Before they were working.
Code:
root@paulobash~# ls -l /mnt/hd/
total 84
lrwxrwxrwx 1 root root 34 nov 15 12:55 Haxial -> unsupported\ reparse\ tag\ 0xa000000c
lrwxrwxrwx 1 root root 34 nov 15 12:56 NASA -> unsupported\ reparse\ tag\ 0xa000000c
drwxrwxrwx 1 root root 4096 nov 17 14:46 Nova\ pasta\ (1)
Code:
root@paulobash~# LANG=C ls -l /mnt/hd/Nova\ pasta\ \(1\)/1981\ Robert\ Plant\ Cozy\ Powell\ Rockfield\ Studios/
/bin/ls: reading directory '/mnt/hd/Nova pasta (1)/1981 Robert Plant Cozy Powell Rockfield Studios/': Input/output error
total 0
Can you enable ntfs3 on kernel 5.15.0 or do you need 5.15.2 and up?
Okay, I now see that it depends where you get your kernel. For Manjaro you need .2 and up, but for liqorix .0 is good.
Sorry to resurrect an old thread, but I have been running the paragon ntfs driver since 15.0 was released. I have had little quirks here and there that I thought were related to my drive maybe going out, but it has started to happen on my new drive too. For instance I would get I/O errors during torrenting occasionally that would force me to restart the torrent. For now I am going back to ntfs-3g, especially since I read this a few weeks back.
Tested 1,4G file from ext4 > ntfs3, 70 MB/s from start to finish.
Tested 1,4G file from ext4 > ntfs-3g 70 MB/s from start but at some point drops heavily to 3,5 MB/s.
From what I've read, ntfs3 was not maintained much after it was included.
Not that it matters much for me, I just test the thing sometimes, not using ntfs for anything critical.
I'm happy to finally have proper kernel level NTFS support... Something Linux has never had.
Yeah, ntfs-3g is OLD! It's been around forever and done the job, I'm quite surprised there has been a new development in this area at all. I don't use NTFS or any Windows stuff, but it sounds like good news to me.
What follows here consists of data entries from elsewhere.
Relaxed surfaces of ScV3O9 (C2/c)

Miller indices refer to the conventional cell with roughly a = 14.7 Å, b = 7.3 Å, c = 10.5 Å, beta = 126.2°. A slab's termination, or an adsorbate's site, needn't be the most stable one. Unless it was free, the lattice is the bulk crystal's, which may come from another functional.

A (10-1) slab (54 O, 6 Sc and 18 V atoms), relaxed in r2SCAN+rVV10 with the first 36 atoms held:
78
Lattice="7.1141 0 0 0 11.6632 0 0 0 29.9536" pbc="T T F"
V 0.735 0.68 11.854
O 4.455 2.455 11.859
V 2.822 6.511 11.854
O 6.216 8.286 11.859
O 3.557 5.035 12.468
O 0 10.867 12.468
O 0.898 1.785 13.076
V 4.292 3.56 13.082
O 2.659 7.616 13.076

If you are willing to maintain it (and maybe find other like-minded people to help you), I think that would certainly be a thing to try.
And if we can find *nobody* that ends up caring and maintaining, then I guess we should remove it, rather than end up with *two* effectively unmaintained copies of NTFS drivers.
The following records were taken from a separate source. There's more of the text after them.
Relaxed structures: Fm-3m Li2S(111) on Fm-3m K2O(111)

4 cells of Li2S(111) on 3 of K2O(111), with [1-10] along [1-21]; the film is strained by −3.1% and −3.1% in the plane and +1.3% along its normal. The learned potential PET-MAD placed the film on the substrate, for up to three pairs of terminations. DFT then relaxed up to 6 Å on each side of the interface, with the rest of the substrate held and the rest of the film rigid, and the same atoms of each slab alone.

The interface (30 K, 48 Li, 15 O and 24 S atoms), relaxed in r2SCAN+rVV10:
117
Lattice="0 7.7545 0 -6.7156 -3.8772 0 0 0 50.4" pbc="T T F"
K -6.714 1.284 6.98
K -2.237 1.284 6.98
K -4.475 5.161 6.98
O -4.477 2.579 8.027
O 0 2.579 8.027
O -2.238 6.456 8.027
K -4.474 -0.004 8.934
K -6.713 3.873 8.934
K -2.235 3.873 8.934
K -4.479 2.581 10.759
K -0.002 2.581 10.759
K -2.241 6.459 10.759
O -4.474 -0.002 11.673
O -6.713 3.875 11.673
O -2.236 3.875 11.673
K -4.477 -2.585 12.569
K -2.239 1.292 12.569
K 0 5.17 12.569
K -4.477 0 14.396
K 0 0 14.396
K -2.239 3.877 14.396
O -4.477 -2.585 15.31
O -2.239 1.292 15.31
O 0 5.17 15.31
K -2.239 -1.292 16.224
K -4.477 2.585 16.224
K 0 2.585 16.224
K -4.477 -2.585 18.052
K -2.239 1.292 18.052
K 0 5.17 18.052
O -6.667 -1.331 18.947
O -4.536 2.553 18.949
O -2.232 -1.218 18.95
K -2.252 3.907 19.762
K -4.49 -0.023 19.863
K -6.695 3.874 19.883
K -2.218 -1.072 21.747
K -4.535 2.465 21.716
K -0.009 2.559 21.705
O -2.258 3.921 22.258
O -4.511 -0.027 22.688
O -6.675 3.886 22.803
K -4.324 5.033 23.316
K -0.369 5.102 23.573
K -2.243 1.862 23.838
Li -4.351 0.059 24.463
Li -6.636 3.851 24.667
Li -3.068 5.566 26.013
S -1.982 -0.254 26.082
S -5.302 1.691 26.095
S -5.335 -2.171 26.188
Li -6.446 -0.242 26.203
S -1.938 3.68 26.305
Li -0.965 1.609 27.033
Li -4.221 3.518 26.983
Li -0.754 5.749 27.041
Li -4.061 -0.03 27.113
Li -5.313 -2.17 28.634
Li -1.944 -0.236 28.689
Li -5.314 1.73 28.672
Li -1.955 3.674 28.677
S -4.19 -0.216 29.511
S -0.836 1.712 29.512
S -4.198 3.656 29.513
S -0.823 5.607 29.524
Li -6.429 -0.218 30.37
Li -3.071 1.721 30.37
Li -6.429 3.66 30.37
Li -3.071 5.598 30.37
Li -4.19 -0.218 31.991
Li -0.832 1.721 31.991
Li -4.19 3.659 31.991
Li -0.832 5.598 31.991
S -6.428 -0.218 32.837
S -3.07 1.721 32.837
S -6.428 3.659 32.837
S -3.07 5.598 32.837
Li -5.31 -2.156 33.681
Li -1.952 -0.218 33.681
Li -5.31 1.721 33.681
Li -1.952 3.66 33.681
Li -6.429 -0.218 35.302
Li -3.071 1.721 35.302
Li -6.429 3.659 35.302
Li -3.071 5.598 35.302
S -5.309 -2.157 36.148
S -1.951 -0.218 36.148
S -5.309 1.721 36.148
S -1.951 3.659 36.148
Li -4.191 -0.218 36.992
Li -0.833 1.721 36.992
Li -4.191 3.659 36.992
Li -0.833 5.598 36.992
Li -5.309 -2.157 38.613
Li -1.952 -0.218 38.613
Li -5.309 1.721 38.613
Li -1.952 3.659 38.613
S -4.191 -0.219 39.442
S -0.833 1.72 39.442
S -4.191 3.658 39.442
S -0.833 5.597 39.442
Li -6.431 -0.221 40.293
Li -3.073 1.718 40.293
Li -6.431 3.657 40.293
Li -3.073 5.595 40.293
Li -4.185 -0.216 41.894
Li -0.827 1.723 41.894
Li -4.185 3.662 41.894
Li -0.827 5.6 41.894
S -6.426 -0.22 42.775
S -3.069 1.719 42.775
S -6.426 3.658 42.775
S -3.069 5.596 42.775
Li -5.309 -2.159 43.493
Li -1.951 -0.22 43.493
Li -5.309 1.719 43.493
Li -1.951 3.657 43.493

The strained slab of Fm-3m Li2S(111) alone (48 Li and 24 S atoms), relaxed in r2SCAN+rVV10:
72
Lattice="0 7.7545 0 -6.7156 -3.8772 0 0 0 32" pbc="T T F"
Li -6.437 -0.202 7.007
Li -3.078 1.733 7.001
Li -6.436 3.672 7.008
Li -3.078 5.611 7.003
S -5.316 -2.146 7.721
S -1.96 -0.206 7.722
S -5.316 1.733 7.722
S -1.958 3.672 7.716
Li -4.2 -0.206 8.595
Li -0.84 1.733 8.594
Li -4.197 3.67 8.593
Li -0.837 5.607 8.594
Li -5.317 -2.147 10.195
Li -1.961 -0.208 10.193
Li -5.319 1.732 10.197
Li -1.961 3.669 10.198
S -4.198 -0.209 11.049
S -0.84 1.73 11.048
S -4.198 3.669 11.048
S -0.841 5.607 11.048
Li -6.437 -0.209 11.876
Li -3.08 1.729 11.876
Li -6.437 3.668 11.876
Li -3.08 5.607 11.876
Li -4.198 -0.209 13.497
Li -0.84 1.729 13.497
Li -4.198 3.668 13.497
Li -0.84 5.606 13.497
S -6.436 -0.209 14.343
S -3.079 1.729 14.343
S -6.436 3.668 14.343
S -3.079 5.606 14.343
Li -5.318 -2.148 15.187
Li -1.96 -0.209 15.187
Li -5.318 1.729 15.187
Li -1.96 3.668 15.187
Li -6.437 -0.209 16.808
Li -3.079 1.729 16.808
Li -6.437 3.668 16.808
Li -3.079 5.606 16.808
S -5.317 -2.148 17.654
S -1.959 -0.209 17.654
S -5.317 1.729 17.654
S -1.959 3.668 17.654
Li -4.199 -0.209 18.498
Li -0.841 1.729 18.498
Li -4.199 3.668 18.498
Li -0.841 5.607 18.498
Li -5.317 -2.148 20.119
Li -1.96 -0.209 20.119
Li -5.317 1.729 20.119
Li -1.96 3.668 20.119
S -4.199 -0.211 20.948
S -0.841 1.728 20.948
S -4.199 3.667 20.948
S -0.841 5.605 20.948
Li -6.439 -0.212 21.799
Li -3.081 1.727 21.799
Li -6.439 3.665 21.799
Li -3.081 5.604 21.799
Li -4.193 -0.207 23.399
Li -0.835 1.732 23.399
Li -4.193 3.67 23.399
Li -0.835 5.609 23.399
S -6.434 -0.211 24.28
S -3.077 1.728 24.28
S -6.434 3.666 24.28
S -3.077 5.605 24.28
Li -5.317 -2.15 24.999
Li -1.959 -0.211 24.999
Li -5.317 1.727 24.999
Li -1.959 3.666 24.999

Not that two unmaintained filesystems are much worse than one :-p
More importantly, it's a filesystem in user space, not kernel space... But as you say it works and is maintained so we have no choice right now.
Interesting how the worm turns in 6 months. It's a bit sad, but what can you do? I try not to write to NTFS from Linux... But sometimes it can't be avoided.
Nobody seems bothered by the fact that the Paragon developer has disappeared?
Nobody seems bothered by the fact that the Paragon developer has disappeared?
Probably had reasons.. but pointless to discuss unknown variables.
Anyway, from the results of my test, the ntfs3 driver performs great.
Only thing with comparable performance that I found was vmware ntfs > ntfs.
Anything ext* > ntfs-3g is usually very slow, also ntfs-3g > ext4 seems slower than expected.
I'd best not comment on ntfs3 stability since I've had no issues, but I've read in few places that it's not so good.